The smart money is still on the Red Sox but you begin to wonder if their problems are not deeper than suspected. This shortstop dilemma that continues to agonize them is serious stuff. One suspects the very shrewd wunderkind of a GM appreciates that better than anyone. You don’t win with borderline play at this most vital position (save for pitching) on the ball field, let alone with a butcher like Julio Lugo going through the motions. Does the thoughtful Theo believe waiting for young Jed Lowrie to repair is the answer? Or does he believe he can afford that luxury? You can bet this much; he won’t trifle with this issue. He proved that in the summer of 2004.
The matter of the tail-spinning David Ortiz is a lesser problem and one they can work around once they decide that sentiment has decided limits, which Theo and company are eminently capable of doing. (Why, hello there Pedro Martinez!) The humbling of Ortiz has reached classical levels. As a noted sporting wag, David Markowitz, recently noted: “David Ortiz is tied with Houston pitcher Russ Ortiz for the major league lead in homers by an Ortiz, with one!”

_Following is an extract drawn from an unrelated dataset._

First-principles data

With scalar-relativistic PBE0, we obtain for an isolated neutral Tc–Ru atom pair (lowest electronic state found, relative to the separated-atom limit) (remark: not checked against measurements) an interatomic potential at 0.7 Å of 912.1 eV, an interatomic potential at 0.8 Å of 530.2 eV, an interatomic potential at 0.9 Å of 307.4 eV, an interatomic potential at 1 Å of 180.7 eV, an interatomic potential at 1.1 Å of 106.4 eV and an interatomic potential at 1.2 Å of 61.94 eV.
Calculations on an isolated neutral Sr–Ir atom pair (lowest electronic state found, relative to the separated-atom limit) with scalar-relativistic Hartree-Fock (remark: not checked against measurements) yield an interatomic potential at 0.8 Å of 628.5 eV, an interatomic potential at 0.9 Å of 383.0 eV and an interatomic potential at 1 Å of 235.4 eV.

If the Big Papi doesn’t snap out of it, he’ll be shunted aside with less noise (if more tears) than attended the banishment of Nomar Garciaparra. It would never have happened in the Yawkey Era. It may be unkind to call the new regime “heartless”. Let’s just say it’s “more efficient”. Sometimes all that comes at a price which Tom Yawkey and his immediate successors, for better or worse, were unwilling to pay. Moreover, it will be relatively easy to patch over whatever hole in the scheme of things the Ortiz matter creates. Decent DH’s abound. The Yankees have six of them.
In the meantime, Boston’s pitching -- believed by the savants to be the game’s deepest -- should sustain them, especially if the roll of the dice on the illustrious ancient, John Smoltz, a vintage Epstein caper, pays off. On the other hand, what do we make of brash Jonathan Papelbon’s sudden hint of vulnerability? By gar but the next four months are going to be awfully interesting.

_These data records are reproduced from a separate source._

Computed values

Formula, Space group, System, Method, Remark, Result
C10H18Cu2N4O10, P-1, "(010)-oriented surface, a half-occupied layer of H termination above O, 2 H, a half-occupied layer of H and NO, from the bulk band edges", DFT-HSE06, -, ionization energy 6.01 eV
Bi2P4O13, C2/c, "F on O's site, site 8f at 0.11 0.49 0.39", DD-RSH-CAM, further charges may be stable, transition level above valence band (+1/0) 5.60 eV; transition level below conduction band (+1/0) 2.60 eV; transition level above valence band (0/-1) 5.86 eV; transition level below conduction band (0/-1) 2.34 eV
Li3Ba2NbN4, C2/c, "(100) surface, ending in Li over Ba", DFT-r2SCAN, -, surface energy 0.86 J/m2
Sr2V3O8, C2/m, "(110)-oriented surface, O termination above O and SrV", r2SCAN+U, -, moment within spheres of topmost atoms (V) 0.65 μB
Mn5GaSe8, F-43m, "(110) surface, ending in MnSe2 over MnSe2", DFT-r2SCAN, -, work function 5.46 eV
monoclinic zirconium(IV) oxide, P21/c, Pt substitutional on Zr (Pt_{Zr}), r2SCAN with HSE06 band edges, -, unpaired electrons (charge +2) 0.00; unpaired electrons (charge +1) 1; unpaired electrons (charge 0) 0.00; unpaired electrons (charge -2) 0.00; unpaired electrons (charge -4) 0.00
SnSi2O6, C2/c, "(110)-oriented surface, O termination above SnO, from the bulk band edges", DFT-HSE06, -, electron affinity 3.31 eV
BaYCuTe3, Cmcm, "(011)-oriented surface, Cu termination above Te, from the bulk band edges", DFT-HSE06, -, electron affinity 4.17 eV
SrSiN2, P21/c, "interstitial Si, in the growth that favours it most", r2SCAN with HSE06 band edges, further charges may be stable, formation energy with Fermi level in mid gap 5.59 eV
HfO2, Pca21, Sr on Hf's site next to Ta on Hf's site, DFT-HSE06, the host may rearrange around Sr_Hf–Ta_Hf(+2); the host may rearrange around Sr_Hf–Ta_Hf(+1), transition level above valence band (+2/+1) 0.57 eV; transition level below conduction band (+2/+1) 5.52 eV
Sr2ZnMoO6, I4/m, Nb on Mo's site, DFT-HSE06, -, transition level above valence band (+1/-1) 0.93 eV; transition level below conduction band (+1/-1) 2.72 eV
Tl3TaS4, I-43m, "Va_{Tl} migration, ion charge: 1, path: the easiest", HSE06 on a learned potential's paths, -, migration barrier 0.14 eV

A year ago this Memorial Day, the uppity Tampa Bay Rays were 12 games above .500 and already the talk of baseball and well on the way to a quixotic World Series date that would fall just a soupcon short. It was, pound for pound, as nice a little Cinderella baseball tale as has been concocted since the Red Sox “Impossible Dream” in 1967.
This season at the first checkpoint the Rays are 23-23. B.J. Upton is hitting .195. Troy Percival may be all done. Aki Iwamura has just ravaged his knee, ending his season. Stylish lefty Scott Kazmir, a stopper last year, has a 6.97 ERA this year. Andy Sonnanstine’s is 7.36. If Carlos Pena still occasionally strikes with the long ball his average is down to .244. Does it not begin to look like a season comparable to what the Red Sox had in 1968?

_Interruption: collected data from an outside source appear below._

First-principles data

compound & space group & case & theory & result \\
\hline
ScHI2 & #160 & - & LDA+U & hole mass (harmonic mean over directions) 1.151 m_e \\
InNbO4 & #13 & +2% (001) biaxial strain, out-of-plane dimension fixed & HSE & computed band gap 4.66 eV \\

Simulation summary

LaHfCu10 (#47) by r2SCAN meta-GGA => energy of formation -0.1 eV per atom
MgZnAl3 (#11) by r2SCAN meta-GGA => colour CIELAB (L*) 94, colour CIELAB (a*) 0.00, colour CIELAB (b*) -1, colour CIELAB (C*) 1
Na2CeNpCl8 (#2) by r2SCAN+U shifted to the HSE06 gap => onset of direct absorption at 1 per μm 3.49 eV, calculated onset above band gap 0.02 eV, onset of direct absorption at 10 per μm 5.69 eV, direct absorption at 589 nm 0.00 per μm, efficiency of an ideal solar cell 0.5 μm thick by direct absorption 0.8 %
MnO2 (Fd-3m) by r2SCAN+U => field gradient Vzz (Mn) -2.70 ×10²¹ V/m², field gradient's asymmetry (Mn) 0.00, quadrupole coupling size (Mn) 21.5 MHz, highest NQR line (Mn) 6.46 MHz, field gradient Vzz (O) -3.82 ×10²¹ V/m², field gradient's asymmetry (O) 0.00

Don’t bet the ranch on it. They have developed in Evan Longoria maybe the best young player in the game and have lately had the wisdom to re-sign for three more years maybe the best manager in the game, Joe Maddon. Come September, the Rays will be present and accounted for.
And then there are the Yankees. They have never had more to prove. Derided as old, lumbering, and injury-prone. Sneered upon for having resorted -- as usual -- to their fat wallet to repair their woes. Even their fancy and breathtakingly exotic new multi-billion dollar ballpark has been made to seem something of a joke. While their resident avatar, Alex Rodriguez, has been made to appear baseball’s answer to Hester Prynne.
Such teams are dangerous!
So it is at another season’s first checkpoint. The second report card will be distributed at the all-star break. Enjoy!